And I stopped, because I was hearing words I’d never heard before.

And I’ve been searching for something
Taken out of my soul
Something I would never lose
Something somebody stole

This weekend, we focused on soul: what feeds us, where we feel at home, how we connect to passion, to center, to power, to connection itself. As part of that, we talked about the thwarts to passion: what does your passion call you to do, and what gets our way?

An important learning from this was that most of the time, the thing thwarting us is not of us. We may have internalized it, sure, but it was something done to us. “Something taken out of my soul. Something I would never lose. Something somebody stole.” Or, something somebody put there, something that doesn’t belong, that we should never have been forced to carry.

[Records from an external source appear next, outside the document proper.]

According to PBE+D3(BJ), SrPbSiGeO6 [Pmmm, #47] (-1.5% (001) biaxial strain) has a V/N of 10.7 Å³/atom.
At the PBE level, Ta2VC3 [Immm, #71] (-1.2% (001) biaxial strain) shows a V/N of 10.4 Å³/atom.
At the PET-MAD-S 1.6 (machine-learned potential) level, beta-Sn3N4 [P63/m, #176] shows a V/N of 16.8 Å³/atom.
According to PET-OMAD-S (machine-learned potential), NbMo2 [P-3m1, #164] (+2.4% (0001) biaxial strain) has a V/N of 16.3 Å³/atom.
Measurements on CoNbO4 (C2/m) find a volume of 11.76 Å³/atom (diffraction). According to PBEsol, CoNbO4 [Cmmm] has a V/N of 10.0 Å³/atom.
At the PET-OMat-S (machine-learned potential) level, CdMnS2 [Cm] shows a V/N of 24.1 Å³/atom.
At the PBEsol level, Na2TaNbO6 [Pmm2] (at 6 GPa) shows a V/N of 12.0 Å³/atom.
According to PBE, SnSi3C2Ge2 [Cm] (-1% biaxial strain in the (010) plane) has a V/N of 16.1 Å³/atom.
According to PET-OMAD-S (machine-learned potential), Ni2Al [P-3m1, #164] (-1% (11-20) biaxial strain) has a V/N of 11.0 Å³/atom.
According to LDA, ordered Ge0.25Si0.75 [P3m1, #156] (+1.5% (0001) biaxial strain) has a V/N of 20.8 Å³/atom.
According to PW91, Ti3Cu2Ag [Pmmn, #59] has a V/N of 15.3 Å³/atom.
At the PET-OMat-S (machine-learned potential) level, Ga2Al2N3As [P3m1, #156] shows a V/N of 13.5 Å³/atom.
According to rigid-ion Morse (force field), MgNiFe4O8 [F-43m, #216] has a V/N of 10.3 Å³/atom.
At the PBE+D3(BJ) level, ordered Hf0.5Zr0.5Cl4 [P2, #3] (+1% (100) biaxial strain) shows a V/N of 27.7 Å³/atom.
Experimentally, unstrained ZnS (P63mc) has a volume of 19.81 Å³/atom (diffraction). At the Stillinger-Weber (force field) level, wurtzite ZnS (-1.2% (11-20) biaxial strain) shows a V/N of 19.6 Å³/atom.
At the SevenNet-l3i5 (machine-learned potential) level, W2Ni [Fm-3m, #225] shows a V/N of 16.0 Å³/atom.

* NaIO2F2 (Cmcm): PET-MAD-S 1.6 (machine-learned potential) atomic volume 15.5 Å³/atom; vs lab value: volume = 15.43 Å³/atom (293 K, diffraction)
* ordered W0.25Mo0.75 (P4/mmm): PW91 average DOS within approximately ±0.2 eV of the Fermi level 0.544 states/eV per atom
* CdZn3O4 (Pm), +3% biaxial strain in the (001) plane: BLYP strain energy per atom 11.97 meV/atom, average of the two in-plane principal stresses (tension taken as positive) 4.596 GPa
* CsCl-type thallium bromide: DFT (LDA) reciprocal of the direction-averaged inverse hole effective mass 0.252 m0; vs lab value: hole mass = 0.7 m_e (cubic, polaron)
* silver bifluoride (R-3m): GW (G0W0@PBE) computed band gap 4.56 eV
* ordered Hf0.5Zr0.5S2 (Pc): DFT-PBEsol density 5.714 g cm⁻³, mean nearest-neighbour (NN) spacing 2.511 Å, length of lattice vector a 5.995 Å, unit-cell edge length b 6.349 Å, lattice constant c 6.077 Å, cell angle beta (conventional cell) 90.32 deg
* ordered Ga0.5Al0.5N (P3m1), -0.75% strain applied along the [0001] axis: HSE06@PBE computed minimum direct energy gap 4.039 eV
* antiperovskite Ca3NBi: DFT-PBEsol atomic volume 22.9 Å³/atom; vs lab value: volume = 23.36 Å³/atom (diffraction)
* CaCeFe2O6 (R32), under 8 GPa: DFT-PBEsol computed band gap 0.00 eV
* ordered BaHf0.5Zr0.5O3 (P4/mmm): MACE-MPA-0 (machine-learned potential) K_0 154 GPa
* Ni3O2F4 (Pmn21): RPBE (remark: not the ground state; doubtful: it includes the strain energy of another functional's geometry) enthalpy of formation -1.26 eV/atom
* ordered In0.5Ga0.25Al0.25As (Pmm2), (100) in-plane biaxial strain of -1.6%: DFT-PBEsol atomic volume 24.9 Å³/atom
* Au2AgSn3 (R-3c): DFT-PBEsol (remark: without LO-TO splitting) highest phonon wavenumber at q = 0 (without LO–TO splitting) 182 cm-1
* Hf2SiN4 (Cc): DFT-PBEsol computed band gap 2.22 eV
* ruthenium tetroxide (C2/c), (100)-plane biaxial strain: +1.5%, cell clamped out of plane: rev-vdW-DF2 (remark: doubtful) reciprocal of the direction-averaged inverse hole effective mass 4.425 m0
* IrCo2Pt (I-4m2), (100) in-plane biaxial strain of -1%: SevenNet-0 (machine-learned potential) strain energy per atom 1.018 meV/atom, average of the two in-plane principal stresses (tension taken as positive) -1.233 GPa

One fellow Synergist felt the sense of the thwart so deeply that she was convinced it was all her, and said it felt like a bunch of heavy locks. Gently but with laser clarity as always, one of the program heads, Noel Wight, told her: Very few people put locks inside themselves, just naturally, on purpose. It’s possible that this Synergist was the one who put them there. But what drove that action? What was the message she received that told her: lock yourself away. You are too much to take. Your passion burns too hot. Be quiet. Keep it to yourself.

What was stolen from her? What was put in its place?

And how do we get those things back? How do we return to ourselves, to a place where our passion, our will, can flow freely?

The answer differs for each person, but it starts with the body. What movement is restricted now, as a result of that thwarting, that theft, that abuse, that grasping, that constant imposition? Whatever it was, what movement can we use to restore ourselves to ourselves?

Here’s an example: for me, it was space. I got the message repeatedly that I took up too much space: I was too big, my laugh was too loud, I ate too much, and I needed to follow the rules, keep my legs together, and be a lady. So is is any surprise that now my hips are tight, I squeeze my shoulders into their sockets, my ribs get compressed, and I can’t take a full breath?

The restoration of my width, my length, my breath, my available space – this is the work that I need to do to restore my connection to passion, my soul, my source, and my sense of direction: where I am going in my life, and who gets to decide?

When we turn to the body and seek the source of our tensions, our aches, our habitual movements that hold us back, we begin to see other possibilities for movement, other ways that we can be, move, and live.